Hard to believe the New Jersey Devils played like a bunch of nervous nellies in Game 1 of the Stanley Cup Final Wednesday night, but they admitted that nerves played a role in their less-than-inspiring 2-1, overtime loss to the Los Angeles Kings.
"Every series has it's own story," goalie Martin Brodeur said. "We were excited to start. You could tell we were a little nervous, especially in the first period in the way we played. I thought we settled in pretty good after that. It was a little chess match and who was going to make a mistake. We made the bigger one."
Wait just a minute. After going seven games in the first round and then playing the Flyers and Rangers in the second and third rounds, the Devils were nervous?
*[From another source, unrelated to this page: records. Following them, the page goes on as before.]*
zirconium selenide (ZrSe₂) (P2₁/c) was studied in r2SCAN meta-GGA, where its V/N equals 23.8 Å³/atom. Within DFT-LDA, sodium lithium antimonide (Na₂LiSb) (P6₃mc) is found to have a B0 of 21 GPa.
Calculated properties

With r²SCAN with spin–orbit coupling, we obtain for conduction-band electrons in ordered CaHf0.5Ti0.5O3 (P21/c) a highest power factor normalised by the relaxation time at 300 K of 28 ×10¹⁰ W/(m K² s), a highest power factor normalised by the relaxation time at 600 K of 58 ×10¹⁰ W/(m K² s) and a highest power factor normalised by the relaxation time at 900 K of 74 ×10¹⁰ W/(m K² s).

With r2SCAN, we obtain for the yttrium bismuth vanadium oxide YBi3V4O16 (C222) a longitudinal e_max of 0.04 C/m², a largest longitudinal piezoelectric charge coefficient of 1.0 pC/N, a largest shear component of the piezoelectric strain tensor of 4.6 pC/N, an absolute value of the hydrostatic piezoelectric charge coefficient of 0.0 pC/N, an effective g_33 along the optimum direction of 3.3 mV m/N and a largest electromechanical coupling k_t² of 0.0 %.

Calculations on the strontium platinum fluoride SrPtF6 (R-3m) with r2SCAN (remark: has imaginary modes; without LO-TO splitting) yield a highest phonon wavenumber at q = 0 (without LO–TO splitting) of 621 cm-1.

With r²SCAN with spin–orbit coupling, we obtain for p-type conduction in ordered Sr3.5Ca0.5PdO6 (R32) a S (300 K, doping 1e+18 cm⁻³) of 583 μV/K, a S (300 K, doping 1e+19 cm⁻³) of 386 μV/K, a S (300 K, doping 1e+20 cm⁻³) of 204 μV/K and a S (300 K, doping 1e+21 cm⁻³) of 94 μV/K.

With r2SCAN, we obtain for the barium calcium yttrium oxide BaCa2Y6O12 (P-6) (T = 600 K) a cubic anharmonic force as a percentage of the harmonic force at classical thermal displacements of 22, a percentage contribution of four-phonon processes to the scattering of heat-carrying phonons of 12 and an off-diagonal contribution to lattice thermal conductivity in percent of 36.

With r2SCAN, we obtain for the manganese iron telluride MnFe3Te4 (Cm) an rms atomic displacement of manganese per Cartesian direction at 298 K of 0.115 Å, an rms atomic displacement of iron per Cartesian direction at 298 K of 0.129 Å and an rms atomic displacement of tellurium per Cartesian direction at 298 K of 0.122 Å.

Calculations on intermetallic LaCuGa3 (I4mm) with r2SCAN yield an rms atomic displacement of lanthanum per Cartesian direction at 0 K of 0.035 Å, an rms atomic displacement of copper per Cartesian direction at 0 K of 0.045 Å and an rms atomic displacement of gallium per Cartesian direction at 0 K of 0.044 Å.

With r²SCAN+rVV10, we obtain for chalcopyrite CdSnAs2 (I-42d) a dν/dP of the highest-wavenumber mode of 5.6 cm-1/GPa, a Gruneisen parameter of the highest phonon mode of 1.41, a lowest Grüneisen parameter among modes from 50 cm-1 upward of -0.6 and a volumetric elastic modulus of 58 GPa.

r²SCAN ΔSCF on r²SCAN+rVV10 geometries gives a surface Ta atom (bonded to 5 N, and to Cl of the adsorbate; 0.6 Å below the adsorbate-free surface's top heavy atom; one of 4 alike) beside intact adsorbed HfCl4 on distorted, bare (100) slab of cubic TaN (surface coverage 0.65 nm⁻²) (remark: its lab check passed, but had no case like this; the thin slab distorts; the surface is metastable, as it has a lower form; the slab is probably too thin, so it may be 0.4 eV off) a Ta 4f7/2 binding energy shift relative to the substrate peak of -0.22 eV, an initial-state Ta 4f7/2 chemical shift referenced to the substrate signal of -0.31 eV and a final-state contribution to the Ta 4f7/2 core-level shift relative to the substrate peak of 0.09 eV.
PBEsol ΔSCF on r²SCAN+rVV10 geometries gives a Ta atom (in C10H31N5Ta; bonded to 5 N, and to O of the surface) of reacted Ta(NMe2)5 (turned into C10H31N5Ta (with H from the slab, on O)) on a-Al2O3 functionalized with OH at 7.2 groups/nm² (surface coverage 0.45 nm⁻²) (remark: not checked against measurements; one small patch, and a learned potential made the glass; the surface is metastable, as it has a lower form; other products may be lower; less sure for a transition metal in a compound) a core-level Ta 4f7/2 binding-energy shift (relative to Ta bonded to 5 N in gaseous Ta(NMe2)5) of 0.38 eV.
r²SCAN ΔSCF on r²SCAN+rVV10 geometries predicts that a Ta atom (bonded to 5 Cl, and to O of the surface) of intact adsorbed TaCl5 on (101) surface of α-cristobalite SiO2 with a single-silanol density of 4.9 nm⁻² (surface coverage 0.61 nm⁻²) (remark: not checked against measurements; less sure for a transition metal in a compound) has a ΔBE(Ta 4f7/2) vs. gas-phase TaCl5 (reference Ta bonded to 5 Cl) of -0.81 eV, an initial-state Ta 4f7/2 chemical shift referenced to Ta bonded to 5 Cl atoms in the free TaCl5 molecule of -0.08 eV and a screening term in ΔEB(Ta 4f7/2) relative to Ta bound to 5 Cl in TaCl5(g) of -0.73 eV.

According to r2SCAN+D3(BJ), NaZrPO5 in C2/c (remark: doubtful) has a hole mass (harmonic mean over directions) of 0.864 m_e. According to GAM, TiPt2In in Fm-3m has a lowest optical phonon at the zone centre (negative if imaginary) of 78.89 cm⁻¹.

Computed values

CoNa2O4Zn [P2/c, No. 13], element: O, face: (1 2 1) by r2SCAN → surface oxygen vacancy formation energy 1.49 eV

"It's the Stanley Cup finals. It's not that easy to go out and perform," Brodeur said, speaking to all us dunderheads who think this stuff is actually simple. "You just wait and see what kind of atmosphere it's going to be. Whether you've done it five times like me or it's the first time, you get butterflies. I'm sure the Kings will tell you the same thing, that they felt a little nervous at times also. That's what hockey is all about."
There are a couple other factors that came into play as well. One, the teams were a bit rusty after having had time off, so the play wasn't especially crisp. And two, these teams haven't played one another in months, so there is a feeling-out process.
"When you play a Western Conference team you don't know much about them" Brodeur told reporters. "This was a feel-out game. It's not like they dominated on the other side. It was kind of a weird game. Not too great for hockey, that's for sure. Not very exciting."
Other Devils noted the nervous start.
“Especially in the first period,” Patrik Elias told Tom Gulitti of the Bergen Record. “But that’s for everyone. We talked about it to try to settle down and just play, but we couldn’t get it going. Our forecheck was bad. We had a tough time coming out of our zone under control and in the neutral zone we were just getting rid of the pucks. Obviously, that has a bit to do with the way they play, but a lot to do with the way we didn’t play.”
“We had a little rust, were a little jittery,” left wing Ryan Carter agreed. “Nerves maybe got the best of us in the first period.”
Which certainly showed when New Jersey went almost 14 minutes without a shot.
“We have to be better pretty much in all areas,” Devils captain Zach Parise said. “We made it way too easy for them. We turned the puck over at the blue line. We didn’t dump it right. It wasn’t our best game.”
So now the Devils face the first pressure point, namely putting some pucks on goalie Jonathan Quick, get a win in Game 2 and let the Kings face some adversity.
"This team hasn't lost on the road all playoff year," Brodeur said. "They feel good about it. They're finding ways to win. We have to get a win and that's going to be a tough loss for them if we're able to get them. How are they going to react to that? We've got to put that doubt in their minds as quick as possible. It's going to start on Saturday."
The Devils can take solace from the fact they looked very overmatched by the Rangers after a 3-0 loss in Game 1 of the Eastern Conference finals. So they know a comeback is more than possible.
“We did have the opportunities,” Parise said. “We had a couple of open ones there in the third period. A couple of good ones in overtime too, but we couldn’t put them in.”
And that has to change, starting Saturday.